When the experiment was complete, he was careful to clean up his lab bench and return stock bottles to the common area for other students to use. Then he set to folding his lab coat.
He laid it out carefully on the clean bench top, buttoned it up and shook out the garment. Turning the coat on its front, he straightened and folded with crisp lines and much attention to detail. His lab partner was standing by, with a smile on his face and shaking his head. It was then that I commented, “Would you like to come over and fold clothes at my house?” He laughed, no doubt hearing similar questions in the past, and replied, “My mom was in the army” as a means of explanation for his attention to his lab coat. “I love your mom!” I said. He laughed then and agreed, “I love her too.” His lab partner added that he wound up his own lab coat into some sort of a sphere and crammed it in his book bag … and it fit just the same. But it wasn’t the same. Here was a young man whose mom made an impression on him; he was away at college, after all, he didn’t have to keep folding his clothes so neatly. But he did. Every time he folded clothes he was reminded of his mom; the connection was there, even if she wasn’t.

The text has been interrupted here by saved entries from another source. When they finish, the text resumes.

Si 6.854 7.995 12.839
Si 4.406 8.429 12.818
Mo 1.742 8.892 12.776
Si -3.405 9.932 12.836
Si 1.692 2.026 12.872
Si 3.467 3.974 12.929
Si -0.948 9.411 12.857
Mo 8.527 2.791 13.269
C 1.912 7.205 14.533
C 0.669 6.344 14.568
H 0.819 5.239 14.796
H 2.841 6.811 15.003
C 1.484 8.526 15.073
H 6.899 1.098 15.335
C 9.072 1.669 15.279
C 7.66 1.874 15.273
C 9.702 2.948 15.32
C 7.421 3.28 15.311
C 8.681 3.941 15.343
H 9.588 0.713 15.355
H -1.245 3.132 15.392
H 6.449 3.765 15.385
H 8.833 5.013 15.421
C -0.303 7.067 15.42
H 2.215 9.185 15.547
H -1.286 6.687 15.696
C 0.185 8.321 15.685
H -0.347 9.087 16.251

A slab (C10H10Mo28Si56), relaxed in rev-vdW-DF2 with the first 42 atoms held:
104
Lattice="12.0174 0 0 -6.0044 10.4182 0 0 0 25" pbc="T T F"
Si 10.746 0.245 6
Mo 8.155 0.744 6
Si 5.564 1.243 6
Si 3.021 1.733 6
Mo 0.43 2.232 6
Si 9.857 2.732 6
Si 7.314 3.222 6
Mo 4.723 3.721 6
Si 2.132 4.22 6
Si -0.411 4.71 6
Mo -3.002 5.209 6
Si 6.424 5.708 6
Si 3.881 6.198 6
Mo 1.29 6.697 6
Si -1.301 7.197 6
Si -3.844 7.686 6
Mo 5.583 8.186 6
Si 2.992 8.685 6
Si 0.449 9.175 6
Mo -2.142 9.674 6
Si -4.733 10.173 6
Mo 0 0 8.274
Si 9.426 0.499 8.274
Si 6.884 0.989 8.274
Mo 4.293 1.488 8.274
Si 1.702 1.988 8.274
Si -0.841 2.477 8.274
Mo 8.585 2.977 8.274
Si 5.994 3.476 8.274
Si 3.451 3.966 8.274
Mo 0.86 4.465 8.274
Si -1.731 4.964 8.274
Si 7.744 5.454 8.274
Mo 5.153 5.953 8.274
Si 2.562 6.452 8.274
Si 0.019 6.942 8.274
Mo -2.572 7.441 8.274
Si 6.854 7.941 8.274
Si 4.312 8.431 8.274
Mo 1.721 8.93 8.274
Si -0.871 9.429 8.274
Si -3.413 9.919 8.274
Mo 8.162 0.718 10.549
Si 3.017 1.74 10.538
Mo 0.42 2.213 10.542
Si 9.855 2.735 10.547
Mo 4.729 3.708 10.49
Mo -2.993 5.212 10.508
Si 3.9 6.181 10.527
Si -1.326 7.21 10.511
Mo -2.162 9.686 10.518
Si 10.756 0.249 10.613
Si 5.577 1.244 10.561
Si 7.316 3.219 10.554
Si 2.14 4.219 10.554
Si -0.417 4.72 10.573
Si 6.438 5.69 10.552
Mo 1.297 6.712 10.55
Si -3.858 7.69 10.554
Mo 5.587 8.208 10.559
Si 2.993 8.678 10.585
Si 0.429 9.185 10.582
Si -4.753 10.183 10.596
Mo 4.283 1.494 12.669
Mo 8.592 2.974 12.681
Mo 0.876 4.479 12.71
Mo 5.174 5.923 12.677
Si -0.1 6.984 12.697
Mo -2.598 7.472 12.679
Si 9.345 0.513 12.846
Si 1.77 2.117 12.771
Si -0.857 2.624 12.777
Si 5.993 3.437 12.813
Si 3.534 3.939 12.807
Si 7.783 5.421 12.826
Si 2.662 6.352 12.799
Si 4.284 8.306 12.813
Mo 1.725 8.89 12.804
Si -0.93 9.478 12.849
Si -3.386 9.95 12.794
Si 6.885 0.993 12.877
Si -1.761 5.002 12.893
Si 6.878 7.772 12.854
Mo 0.02 0.184 13.267
C 0.86 7.36 14.503
C 1.683 6.093 14.563
H 1.117 5.128 14.776
H -0.167 7.34 14.942
C 1.721 8.424 15.093
C 10.853 0.113 15.32
C 0.939 1.056 15.263
C -0.458 1.35 15.271
H 1.747 1.782 15.328
H -0.905 2.339 15.345
C 5.807 9.475 15.344
C -4.913 10.057 15.306
H 5.589 8.415 15.423
H -3.973 9.513 15.375
H 3.769 10.414 15.396
C 2.809 6.388 15.479
H 1.266 9.306 15.551
H 3.554 5.659 15.795
C 2.803 7.727 15.768
H 3.517 8.22 16.426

It reminded me of how I make my bed every morning. My mom said that the bed needed to be made every day. It was the first thing accomplished for the day and set the tone of having things accomplished. My dad liked the feel of cool, crisp sheets, so mom would be sure to smooth everything out and tuck in the ends every morning… just the way dad liked it. After mom died, I would take on the task of making the bed for dad. Now it’s just me, and I make my bed every morning with the same care I did for dad…. tucking in the ends and everything. Just another way of being connected ….
How do you stay connected to loved ones?